WORK INSTRUCTION:
Reproduce the records that follow exactly as they appear.

[Records contained in a dataset]
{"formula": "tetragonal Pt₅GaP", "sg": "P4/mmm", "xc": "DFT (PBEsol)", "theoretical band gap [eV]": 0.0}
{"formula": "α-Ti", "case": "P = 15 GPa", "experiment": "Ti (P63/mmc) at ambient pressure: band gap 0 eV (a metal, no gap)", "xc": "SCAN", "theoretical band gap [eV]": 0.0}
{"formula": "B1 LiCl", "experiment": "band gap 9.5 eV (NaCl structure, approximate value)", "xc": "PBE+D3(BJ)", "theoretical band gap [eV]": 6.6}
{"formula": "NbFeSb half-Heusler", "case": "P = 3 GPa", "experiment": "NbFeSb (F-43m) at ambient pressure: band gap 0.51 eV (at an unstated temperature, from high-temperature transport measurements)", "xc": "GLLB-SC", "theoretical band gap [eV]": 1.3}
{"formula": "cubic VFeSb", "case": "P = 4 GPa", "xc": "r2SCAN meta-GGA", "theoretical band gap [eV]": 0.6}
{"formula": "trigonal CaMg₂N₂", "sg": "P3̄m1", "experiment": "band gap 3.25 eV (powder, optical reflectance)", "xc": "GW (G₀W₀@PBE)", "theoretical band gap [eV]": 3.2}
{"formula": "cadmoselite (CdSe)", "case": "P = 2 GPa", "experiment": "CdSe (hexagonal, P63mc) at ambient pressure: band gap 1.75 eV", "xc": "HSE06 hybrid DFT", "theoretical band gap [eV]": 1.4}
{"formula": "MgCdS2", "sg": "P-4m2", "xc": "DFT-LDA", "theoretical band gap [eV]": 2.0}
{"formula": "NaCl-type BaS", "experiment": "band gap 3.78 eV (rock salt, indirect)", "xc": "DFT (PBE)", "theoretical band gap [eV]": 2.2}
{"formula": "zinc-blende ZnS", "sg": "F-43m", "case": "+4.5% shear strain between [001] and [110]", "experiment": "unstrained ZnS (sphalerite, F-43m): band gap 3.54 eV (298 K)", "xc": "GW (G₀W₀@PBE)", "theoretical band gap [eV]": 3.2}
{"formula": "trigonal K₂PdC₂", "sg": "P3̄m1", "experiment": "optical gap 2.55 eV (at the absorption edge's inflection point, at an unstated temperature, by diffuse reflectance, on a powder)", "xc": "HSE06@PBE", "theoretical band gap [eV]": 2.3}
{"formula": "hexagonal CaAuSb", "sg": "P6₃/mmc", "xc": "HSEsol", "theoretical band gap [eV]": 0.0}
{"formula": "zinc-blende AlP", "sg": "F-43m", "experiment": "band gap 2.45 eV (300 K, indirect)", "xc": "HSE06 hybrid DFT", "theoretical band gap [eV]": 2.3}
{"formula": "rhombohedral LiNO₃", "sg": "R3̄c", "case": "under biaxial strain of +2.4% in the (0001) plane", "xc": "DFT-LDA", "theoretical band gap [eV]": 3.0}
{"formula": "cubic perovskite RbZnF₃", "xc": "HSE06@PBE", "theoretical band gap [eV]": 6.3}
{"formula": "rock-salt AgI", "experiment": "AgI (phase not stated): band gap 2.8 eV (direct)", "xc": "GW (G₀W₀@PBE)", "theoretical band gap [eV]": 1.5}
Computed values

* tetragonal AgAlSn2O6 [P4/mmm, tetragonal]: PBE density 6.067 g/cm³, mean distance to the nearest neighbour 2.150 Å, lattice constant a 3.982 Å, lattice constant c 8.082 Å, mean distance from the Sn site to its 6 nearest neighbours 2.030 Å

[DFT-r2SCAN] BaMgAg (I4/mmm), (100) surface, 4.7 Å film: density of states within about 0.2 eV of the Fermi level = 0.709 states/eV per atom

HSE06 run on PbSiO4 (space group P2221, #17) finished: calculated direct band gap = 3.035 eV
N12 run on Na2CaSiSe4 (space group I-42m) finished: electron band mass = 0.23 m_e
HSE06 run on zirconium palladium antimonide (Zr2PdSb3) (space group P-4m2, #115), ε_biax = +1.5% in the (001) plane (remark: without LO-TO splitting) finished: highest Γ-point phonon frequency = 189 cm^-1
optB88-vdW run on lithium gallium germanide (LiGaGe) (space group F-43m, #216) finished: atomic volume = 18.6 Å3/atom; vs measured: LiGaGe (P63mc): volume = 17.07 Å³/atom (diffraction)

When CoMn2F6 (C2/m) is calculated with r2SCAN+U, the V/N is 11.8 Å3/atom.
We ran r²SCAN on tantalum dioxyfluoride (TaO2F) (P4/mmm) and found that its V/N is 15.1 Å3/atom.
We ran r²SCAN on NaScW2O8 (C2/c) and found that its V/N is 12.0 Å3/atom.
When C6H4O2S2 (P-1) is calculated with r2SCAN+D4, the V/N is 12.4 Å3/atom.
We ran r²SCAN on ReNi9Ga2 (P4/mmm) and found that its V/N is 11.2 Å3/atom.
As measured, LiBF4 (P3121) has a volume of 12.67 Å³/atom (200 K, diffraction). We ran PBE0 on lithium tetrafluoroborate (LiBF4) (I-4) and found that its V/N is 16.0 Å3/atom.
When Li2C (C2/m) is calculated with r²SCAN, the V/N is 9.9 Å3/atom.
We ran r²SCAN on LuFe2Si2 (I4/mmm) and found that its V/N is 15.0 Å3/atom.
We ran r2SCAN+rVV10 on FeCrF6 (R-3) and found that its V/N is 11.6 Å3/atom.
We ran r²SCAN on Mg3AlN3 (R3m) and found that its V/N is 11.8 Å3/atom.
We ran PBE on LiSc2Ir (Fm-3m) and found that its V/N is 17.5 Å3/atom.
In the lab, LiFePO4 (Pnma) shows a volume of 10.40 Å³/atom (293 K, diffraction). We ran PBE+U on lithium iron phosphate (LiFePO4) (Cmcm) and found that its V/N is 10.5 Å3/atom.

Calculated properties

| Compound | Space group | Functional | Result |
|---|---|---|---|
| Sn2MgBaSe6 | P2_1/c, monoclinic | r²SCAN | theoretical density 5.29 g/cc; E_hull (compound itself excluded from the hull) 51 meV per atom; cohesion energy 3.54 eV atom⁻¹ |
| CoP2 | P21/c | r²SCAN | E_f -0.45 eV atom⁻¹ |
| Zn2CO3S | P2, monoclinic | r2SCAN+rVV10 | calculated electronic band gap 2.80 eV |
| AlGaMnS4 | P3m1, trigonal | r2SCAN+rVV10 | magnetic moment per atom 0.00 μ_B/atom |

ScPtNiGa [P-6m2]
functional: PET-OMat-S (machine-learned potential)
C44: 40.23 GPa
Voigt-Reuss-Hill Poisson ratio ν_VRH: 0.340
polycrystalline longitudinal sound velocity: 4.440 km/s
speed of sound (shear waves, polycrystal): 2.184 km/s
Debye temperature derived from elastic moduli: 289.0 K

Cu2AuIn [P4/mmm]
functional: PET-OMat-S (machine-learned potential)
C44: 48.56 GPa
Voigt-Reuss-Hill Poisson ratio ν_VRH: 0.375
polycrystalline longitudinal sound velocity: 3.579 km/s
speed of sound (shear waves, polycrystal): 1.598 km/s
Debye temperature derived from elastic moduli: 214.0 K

ANSWER BOX:
{"formula": "tetragonal Pt₅GaP", "sg": "P4/mmm", "xc": "DFT (PBEsol)", "theoretical band gap [eV]": 0.0}
{"formula": "α-Ti", "case": "P = 15 GPa", "experiment": "Ti (P63/mmc) at ambient pressure: band gap 0 eV (a metal, no gap)", "xc": "SCAN", "theoretical band gap [eV]": 0.0}
{"formula": "B1 LiCl", "experiment": "band gap 9.5 eV (NaCl structure, approximate value)", "xc": "PBE+D3(BJ)", "theoretical band gap [eV]": 6.6}
{"formula": "NbFeSb half-Heusler", "case": "P = 3 GPa", "experiment": "NbFeSb (F-43m) at ambient pressure: band gap 0.51 eV (at an unstated temperature, from high-temperature transport measurements)", "xc": "GLLB-SC", "theoretical band gap [eV]": 1.3}
{"formula": "cubic VFeSb", "case": "P = 4 GPa", "xc": "r2SCAN meta-GGA", "theoretical band gap [eV]": 0.6}
{"formula": "trigonal CaMg₂N₂", "sg": "P3̄m1", "experiment": "band gap 3.25 eV (powder, optical reflectance)", "xc": "GW (G₀W₀@PBE)", "theoretical band gap [eV]": 3.2}
{"formula": "cadmoselite (CdSe)", "case": "P = 2 GPa", "experiment": "CdSe (hexagonal, P63mc) at ambient pressure: band gap 1.75 eV", "xc": "HSE06 hybrid DFT", "theoretical band gap [eV]": 1.4}
{"formula": "MgCdS2", "sg": "P-4m2", "xc": "DFT-LDA", "theoretical band gap [eV]": 2.0}
{"formula": "NaCl-type BaS", "experiment": "band gap 3.78 eV (rock salt, indirect)", "xc": "DFT (PBE)", "theoretical band gap [eV]": 2.2}
{"formula": "zinc-blende ZnS", "sg": "F-43m", "case": "+4.5% shear strain between [001] and [110]", "experiment": "unstrained ZnS (sphalerite, F-43m): band gap 3.54 eV (298 K)", "xc": "GW (G₀W₀@PBE)", "theoretical band gap [eV]": 3.2}
{"formula": "trigonal K₂PdC₂", "sg": "P3̄m1", "experiment": "optical gap 2.55 eV (at the absorption edge's inflection point, at an unstated temperature, by diffuse reflectance, on a powder)", "xc": "HSE06@PBE", "theoretical band gap [eV]": 2.3}
{"formula": "hexagonal CaAuSb", "sg": "P6₃/mmc", "xc": "HSEsol", "theoretical band gap [eV]": 0.0}
{"formula": "zinc-blende AlP", "sg": "F-43m", "experiment": "band gap 2.45 eV (300 K, indirect)", "xc": "HSE06 hybrid DFT", "theoretical band gap [eV]": 2.3}
{"formula": "rhombohedral LiNO₃", "sg": "R3̄c", "case": "under biaxial strain of +2.4% in the (0001) plane", "xc": "DFT-LDA", "theoretical band gap [eV]": 3.0}
{"formula": "cubic perovskite RbZnF₃", "xc": "HSE06@PBE", "theoretical band gap [eV]": 6.3}
{"formula": "rock-salt AgI", "experiment": "AgI (phase not stated): band gap 2.8 eV (direct)", "xc": "GW (G₀W₀@PBE)", "theoretical band gap [eV]": 1.5}
Computed values

* tetragonal AgAlSn2O6 [P4/mmm, tetragonal]: PBE density 6.067 g/cm³, mean distance to the nearest neighbour 2.150 Å, lattice constant a 3.982 Å, lattice constant c 8.082 Å, mean distance from the Sn site to its 6 nearest neighbours 2.030 Å

[DFT-r2SCAN] BaMgAg (I4/mmm), (100) surface, 4.7 Å film: density of states within about 0.2 eV of the Fermi level = 0.709 states/eV per atom

HSE06 run on PbSiO4 (space group P2221, #17) finished: calculated direct band gap = 3.035 eV
N12 run on Na2CaSiSe4 (space group I-42m) finished: electron band mass = 0.23 m_e
HSE06 run on zirconium palladium antimonide (Zr2PdSb3) (space group P-4m2, #115), ε_biax = +1.5% in the (001) plane (remark: without LO-TO splitting) finished: highest Γ-point phonon frequency = 189 cm^-1
optB88-vdW run on lithium gallium germanide (LiGaGe) (space group F-43m, #216) finished: atomic volume = 18.6 Å3/atom; vs measured: LiGaGe (P63mc): volume = 17.07 Å³/atom (diffraction)

When CoMn2F6 (C2/m) is calculated with r2SCAN+U, the V/N is 11.8 Å3/atom.
We ran r²SCAN on tantalum dioxyfluoride (TaO2F) (P4/mmm) and found that its V/N is 15.1 Å3/atom.
We ran r²SCAN on NaScW2O8 (C2/c) and found that its V/N is 12.0 Å3/atom.
When C6H4O2S2 (P-1) is calculated with r2SCAN+D4, the V/N is 12.4 Å3/atom.
We ran r²SCAN on ReNi9Ga2 (P4/mmm) and found that its V/N is 11.2 Å3/atom.
As measured, LiBF4 (P3121) has a volume of 12.67 Å³/atom (200 K, diffraction). We ran PBE0 on lithium tetrafluoroborate (LiBF4) (I-4) and found that its V/N is 16.0 Å3/atom.
When Li2C (C2/m) is calculated with r²SCAN, the V/N is 9.9 Å3/atom.
We ran r²SCAN on LuFe2Si2 (I4/mmm) and found that its V/N is 15.0 Å3/atom.
We ran r2SCAN+rVV10 on FeCrF6 (R-3) and found that its V/N is 11.6 Å3/atom.
We ran r²SCAN on Mg3AlN3 (R3m) and found that its V/N is 11.8 Å3/atom.
We ran PBE on LiSc2Ir (Fm-3m) and found that its V/N is 17.5 Å3/atom.
In the lab, LiFePO4 (Pnma) shows a volume of 10.40 Å³/atom (293 K, diffraction). We ran PBE+U on lithium iron phosphate (LiFePO4) (Cmcm) and found that its V/N is 10.5 Å3/atom.

Calculated properties

| Compound | Space group | Functional | Result |
|---|---|---|---|
| Sn2MgBaSe6 | P2_1/c, monoclinic | r²SCAN | theoretical density 5.29 g/cc; E_hull (compound itself excluded from the hull) 51 meV per atom; cohesion energy 3.54 eV atom⁻¹ |
| CoP2 | P21/c | r²SCAN | E_f -0.45 eV atom⁻¹ |
| Zn2CO3S | P2, monoclinic | r2SCAN+rVV10 | calculated electronic band gap 2.80 eV |
| AlGaMnS4 | P3m1, trigonal | r2SCAN+rVV10 | magnetic moment per atom 0.00 μ_B/atom |

ScPtNiGa [P-6m2]
functional: PET-OMat-S (machine-learned potential)
C44: 40.23 GPa
Voigt-Reuss-Hill Poisson ratio ν_VRH: 0.340
polycrystalline longitudinal sound velocity: 4.440 km/s
speed of sound (shear waves, polycrystal): 2.184 km/s
Debye temperature derived from elastic moduli: 289.0 K

Cu2AuIn [P4/mmm]
functional: PET-OMat-S (machine-learned potential)
C44: 48.56 GPa
Voigt-Reuss-Hill Poisson ratio ν_VRH: 0.375
polycrystalline longitudinal sound velocity: 3.579 km/s
speed of sound (shear waves, polycrystal): 1.598 km/s
Debye temperature derived from elastic moduli: 214.0 K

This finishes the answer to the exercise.